Original greenish wrappers. 12mo. (17 x 10 cm). In Arebica (Bosnian with Arabic letters) and Arabic. [6] p., 2 b/w lithograph illustrations on front and rear covers. Age toning and slight stains on covers, school stamp on the first page. A very good copy.
A rare bilingual Arebica & Arabic school report of a Muslim student in Sarajevo in 1939 Yugoslavia with the illustration of “Kaaba u Mekki” [i.e., Kaaba in Mecca] on the front and the Gazi Husrev Begovic Mosque on the rear cover. The blank report was prepared by “Ulema Majlis” of Yugoslavian Muslim people and was printed by the Islamic Foundations Directorate in Sarajevo.
The report includes the usual fourteen lessons in Muslim schools such as reading the Qur’an, the history of Islam, Islamic law, etc. The degrees given by the teacher, periods and dates of education, teacher’s name and surname, and student’s information are handwritten. On verso of the front cover, a section “Uputa roditeljima (starateljima) - Izvod iz Uredbe o mektebima od travnja 1939” [i.e., Instructions to parents (guardians) - Extract from the Ordinance on schools from April 1939].

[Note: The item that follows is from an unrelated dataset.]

which may be too easy, the precursor alone first goes on depositing at 375 °C in rev-vdW-DF2. Only bare C atoms and chains become graphite, so any other fragments can jam the face, and delay that by over 100 K. At 350 °C in optB88-vdW, where no growth is given, Ru starts to deposit within 200 more cycles, though perhaps not as the pure film. A functional was run so long at one temperature at most, so growth may start late at others too. At 400 °C in rev-vdW-DF2; 375 to 400 °C in optB88-vdW the cycles don't settle, but swing, and their mean is given. Such swings need the model's uniform layer, and may not be real.", "rev-vdW-DF2": {"outcomes": {"50 °C": "no growth of Ru", "75 to 375 °C": "no growth of Ru, with solid C favoured", "400 °C": "no growth of Ru", "425 to 650 °C": "self-limited growth"}, "°C": [100, 150, 200, 250, 300, 350, 400], "Ru in a cycle": [0, 0, 0, 0, 0, 0, 0.12], "Ru from the precursor alone, with no sink for its carbon": [0, 0, 0, 0, 0, 0, 0], "Ru from the precursor alone, if its residues can form solids, and its carbon graphite, with no barrier": [0, 0, 0, 0, 0, 0, 2.0], "still_changing_in_the_last_cycle": "75 °C", "where_the_layer_swings_from_cycle_to_cycle_so_that_the_last_ones'_mean_is_given": "400 to 450 °C", "C left in broken ligands by its first dose": [9.9, 20, 20, 20, 20, 20, 20], "at_400_°C_where_the_cycles_give_no_growth": {"left_on_each_nm2": {"N*": 6.9, "CCHCHCHC*": 3.2, "CCHCHC*": 0.56, "CN*": 0.22}}}, "r²SCAN+rVV10": {"outcomes": {"50 to 75 °C": "no growth of Ru", "100 to 400 °C": "no growth of Ru, with solid C favoured", "425 °C": "no growth of Ru", "450 to 650 °C": "self-limited growth"}, "°C": [100, 150, 200, 250, 300, 350, 400], "Ru in a cycle": [0, 0, 0, 0, 0, 0, 0], "Ru from the precursor alone, with no sink for its carbon": [0, 0, 0, 0, 0, 0, 0], "Ru from the precursor alone, if its residues can form solids, and its carbon graphite, with no barrier": [0, 0, 0, 0, 0, 0, 1.6], "still_changing_in_the_last_cycle": "75 °C", "where_the_layer_swings_from_cycle_to_cycle_so_that_the_last_ones'_mean_is_given": "425 to 500 °C", "C left in broken ligands by its first dose": [9.8, 19, 20, 20, 20, 20, 20], "at_400_°C_where_the_cycles_give_no_growth": {"left_on_each_nm2": {"N*": 7.5, "CCHCHCHC*": 3.7, "CCHCHC*": 0.22}}}, "optB88-vdW": {"outcomes": {"50 °C": "no growth of Ru", "75 to 350 °C": "no growth of Ru, with solid C favoured", "375 to 650 °C": "self-limited growth"}, "°C": [100, 150, 200, 250, 300, 350, 400], "Ru in a cycle": [0, 0, 0, 0, 0, 0, 0.98], "Ru from the precursor alone, with no sink for its carbon": [0.016, 0, 0, 0, 0, 0, 0], "Ru from the precursor alone, if its residues can form solids, and its carbon graphite, with no barrier": [0.016, 0, 0, 0, 0, 0.18, 2.0], "still_changing_in_the_last_cycle": "100 °C", "where_the_layer_swings_from_cycle_to_cycle_so_that_the_last_ones'_mean_is_given": "375 to 400 °C", "C left in broken ligands by its first dose": [9.4, 15, 20, 20, 20, 20, 20], "at_350_°C_where_the_cycles_give_no_growth": {"left_on_each_nm2": {"N*": 7.6, "CCHCHCHC*": 3.6, "CCHCHC*": 0.39}, "Ru in a cycle, as the mean of the last 20 of 200 more": 0.25, "most_limiting_step": "None was confirmed. Making H2* → H2(g) ten times faster both ways raises the growth a few cycles later from 0.0014 to 0.35, the most of 32 tried that pile up no residue, but that gain fades. Over the last 20 of 200 more cycles the mean growth is 0.32 with that haste, and 0.25 without. No other step was followed so long."}}, "RPBE": {"outcomes": {"50 to 650 °C": "no growth of Ru"}, "°C": [100, 150, 200, 250, 300, 350, 400], "Ru in a cycle": [0, 0, 0, 0, 0, 0, 0], "Ru from the precursor alone, with no sink for its carbon": [0, 0, 0, 0, 0, 0, 0], "Ru from the precursor alone, if its residues can form solids, and its carbon graphite, with no barrier": [0, 0, 0, 0, 0, 0, 0], "C left in broken ligands by its first dose": [0, 0, 0, 0, 0, 0.006, 0.015], "at_400_°C_where_the_cycles_give_no_growth": {"left_on_each_nm2": {"N*": 6.0}, "most_limiting_step": "RuCp2* → Ru(cyclo[CCHCHCHCH])(Cp)* + H*, in the dose and purge of RuCp2. Its barrier on the bare face is 0.23 eV. Made ten times faster both ways, it raises the growth a few cycles later from 0.0015 to 0.011, the most of 30 tried that pile up no residue. Over the last 20 of 200 more cycles the mean growth is 0.011 with that haste, and 0.0015 without."}}, "rev-vdW-DF2, if every adsorbate crowds every other": {"50 to 75 °C": "no growth of Ru", "100 to 450 °C": "no growth of Ru, with solid C favoured", "475 to 525 °C": "self-limited growth, with solid C favoured", "550 to 650 °C": "self-limited growth"}}, "one_simulated_cycle": {"about": "The mean of the last 45 of the 100 cycles, which swing, of rev-vdW-DF2's simulation at 425 °C, on each nm². Only the largest amounts are given.", "doses": [{"dose": "RuCp2", "gases_given_off_less_taken_up": {"HCN(g)": 0.64, "H2(g)": 0.47, "RuCp2(g)": -0.39, "N2(g)": 0.17}, "left_after_its_purge": {"N*": 6.1, "CCHCHCHC*": 3.5, "CCHCHC*": 0.48, "CCHC*": 0.055}}, {"dose": "N2H4", "gases_given_off_less_taken_up": {"H2(g)": 530, "N2H4(g)": -280, "N2(g)": 250, "NHNH(g)": 22, "HCN(g)": 3.2, "C2H2(g)": 0.021}, "left_after_its_purge": {"N*": 6.5, "CCHCHCHC*": 2.7, "CN*": 0.63, "CCHCHC*": 0.46}}]}, "simulated_window_up_to_400_°C": {"rev-vdW-DF2": "none", "r²SCAN+rVV10": "none", "optB88-vdW": "375 to 400 °C", "RPBE": "none", "agreement": "The functionals disagree on whether there is one.", "rev-vdW-DF2, if every adsorbate crowds every other": "none", "what the precursor's own deposition leaves of each window if its carbon can also become graphite with no barrier": {"optB88-vdW": "none"}, "solids_within_a_cycle": "At 425 °C rev-vdW-DF2 favours solid C after RuCp2, by 1.00 eV an atom. The model keeps such atoms on top, for another dose to remove, so a real film may be less pure, or that solid."}}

Yugoslavia's Muslims began their Islamic education before elementary school in the mekteb where students learned to read the Qur'an and the basics of Islam. The mektebs enrolled more than 90% of Muslim children in Bosnia and Hercegovina and a very high percentage in other parts of Yugoslavia with Muslim populations. In Sarajevo, the capital of Bosnia and Herzegovina was the Gazi Husrevbeg Madrasa, founded in 1537 as a full-time Islamic school. As part of the Congress of Berlin agreement and the Treaty of Versailles, the Muslims had the right to full autonomy of their religious institutions, education, religious endowments, and family and inheritance laws.
With the German and Italian occupation during the Second World War, many problems arose and after the war and the communist-dominated government took control of Yugoslavia, all mektebs [i.e., schools] were closed, as were many madrasas and the High Islamic Sharia Theological Academy.
Overall, a rare small document related to the Muslims in Yugoslavia during WW II.